This technology is a longitudinally deployable vacuum suction cup that automatically deploys and grips objects by adapting to their position and orientation without the need for separate sensing or control, utilizing a mechanism that retracts the gripper body using vacuum pump negative pressure and expands it through external atmospheric pressure.
Conventional rigid cylindrical grippers cannot grip tilted objects, while standard bellows-type grippers are limited to objects at distances shorter than their initial length, and both require additional equipment to accurately detect the position and angle of objects in unstructured environments.

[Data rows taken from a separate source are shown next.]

Relaxed structures: SrAuAs

Films of SrAuAs with (11-20) faces were cut to different thicknesses. Each has the bulk's composition, and bare surfaces. Indices refer to the conventional cell of the ordered crystal (P-6m2). The in-plane lattice was held at the bulk's, and all atoms relaxed.

The (11-20) surface of SrAuAs (P-6m2), 4.4 Å film, relaxed in r2SCAN (VASP):
6
Lattice="4.3765 0 0 0 7.7095 0 0 0 15.2061" pbc="T T F"
As 2.188 6.432 6.436
Au 2.188 1.208 6.693
Sr 0 3.924 6.666
Sr 0 0.07 8.54
Au 2.188 5.063 8.513
As 2.188 2.577 8.77

The (11-20) surface of SrAuAs (P-6m2), 4.4 Å film, relaxed in PBEsol (VASP):
6
Lattice="4.3458 0 0 0 7.6357 0 0 0 15.2061" pbc="T T F"
As 2.173 6.378 6.422
Au 2.173 1.211 6.704
Sr 0 3.865 6.68
Sr 0 0.047 8.526
Au 2.173 5.028 8.502
As 2.173 2.56 8.784

The (11-20) surface of SrAuAs (P-6m2), 6.6 Å film, relaxed in r2SCAN (VASP):
9
Lattice="4.3765 0 0 0 7.7095 0 0 0 17.4123" pbc="T T F"
As 2.188 6.287 6.311
Sr 0 4.031 6.595
Au 2.188 1.032 6.817
As 2.188 2.777 8.706
Au 2.188 5.406 8.706
Sr 0 7.662 8.706
Au 2.188 1.032 10.596
Sr 0 4.031 10.818
As 2.188 6.287 11.101

The (11-20) surface of SrAuAs (P-6m2), 6.6 Å film, relaxed in PBEsol (VASP):
9
Lattice="4.3458 0 0 0 7.6357 0 0 0 17.4123" pbc="T T F"
As 2.173 6.225 6.321
Sr 0 3.97 6.617
Au 2.173 1.036 6.816
As 2.173 2.756 8.706
Au 2.173 5.36 8.706
Sr 0 7.602 8.706
Au 2.173 1.036 10.596
Sr 0 3.97 10.795
As 2.173 6.225 11.091

The (11-20) surface of SrAuAs (P-6m2), 8.8 Å film, relaxed in r2SCAN (VASP):
12
Lattice="4.3765 0 0 0 7.7095 0 0 0 19.6184" pbc="T T F"
As 2.188 6.241 6.382
Sr 0 4.019 6.592
Au 2.188 0.965 6.778
As 2.188 2.705 8.598
Sr 0 0.01 8.76
Au 2.188 5.335 8.769
Au 2.188 1.48 10.849
Sr 0 3.865 10.858
As 2.188 6.56 11.021
Au 2.188 4.819 12.84
Sr 0 0.164 13.027
As 2.188 2.386 13.237

The (11-20) surface of SrAuAs (P-6m2), 8.8 Å film, relaxed in PBEsol (VASP):
12
Lattice="4.3458 0 0 0 7.6357 0 0 0 19.6184" pbc="T T F"
As 2.173 6.189 6.398
Sr 0 3.957 6.616
Au 2.173 0.979 6.786
As 2.173 2.682 8.623
Sr 0 0.013 8.762
Au 2.173 5.269 8.766
Au 2.173 1.452 10.853
Sr 0 3.831 10.856
As 2.173 6.5 10.995
Au 2.173 4.796 12.833
Sr 0 0.139 13.002
As 2.173 2.371 13.22

The (11-20) surface of SrAuAs (P-6m2), 11.0 Å film, relaxed in r2SCAN (VASP):
15
Lattice="4.3765 0 0 0 7.7095 0 0 0 21.8245" pbc="T T F"
As 2.188 6.255 6.304
Sr 0 3.981 6.557
Au 2.188 0.987 6.763
As 2.188 2.68 8.665
Au 2.188 5.291 8.653
Sr 0 7.702 8.719
Au 2.188 1.345 10.912
Sr 0 3.933 10.912
As 2.188 6.46 10.912
Sr 0 7.702 13.106
As 2.188 2.68 13.159
Au 2.188 5.291 13.171
Au 2.188 0.987 15.061
Sr 0 3.981 15.267
As 2.188 6.255 15.521

The (11-20) surface of SrAuAs (P-6m2), 11.0 Å film, relaxed in PBEsol (VASP):
15
Lattice="4.3458 0 0 0 7.6357 0 0 0 21.8245" pbc="T T F"
As 2.173 6.191 6.328
Sr 0 3.913 6.6
Au 2.173 0.987 6.784
Sr 0 0 8.737
As 2.173 2.657 8.689
Au 2.173 5.245 8.669
Au 2.173 1.338 10.912
Sr 0 3.905 10.912
As 2.173 6.404 10.912
Sr 0 0 13.088
As 2.173 2.657 13.136
Au 2.173 5.245 13.156
Au 2.173 0.987 15.041
Sr 0 3.913 15.224
As 2.173 6.191 15.496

This technology proposes a system combining a pneumatic control system using a vacuum pump and a three-way valve, a deployable gripper body made of flexible polymer, and an external spring positioned between the body and an internal hose. This allows the gripper to automatically retract and generate gripping force upon contact without sensor feedback. It enables gripping without a separate vision system in environments where object shapes and placements are inconsistent, such as logistics picking, food packaging, and agricultural sorting, significantly reducing the implementation costs of automated equipment.
This invention was developed with support from the Human-Centered Soft Robot Technology Research Center of the Ministry of Science and ICT, and the development of collaborative assistive robot arms using foldable hybrid-actuated soft robot technology from the Ministry of Trade, Industry and Energy.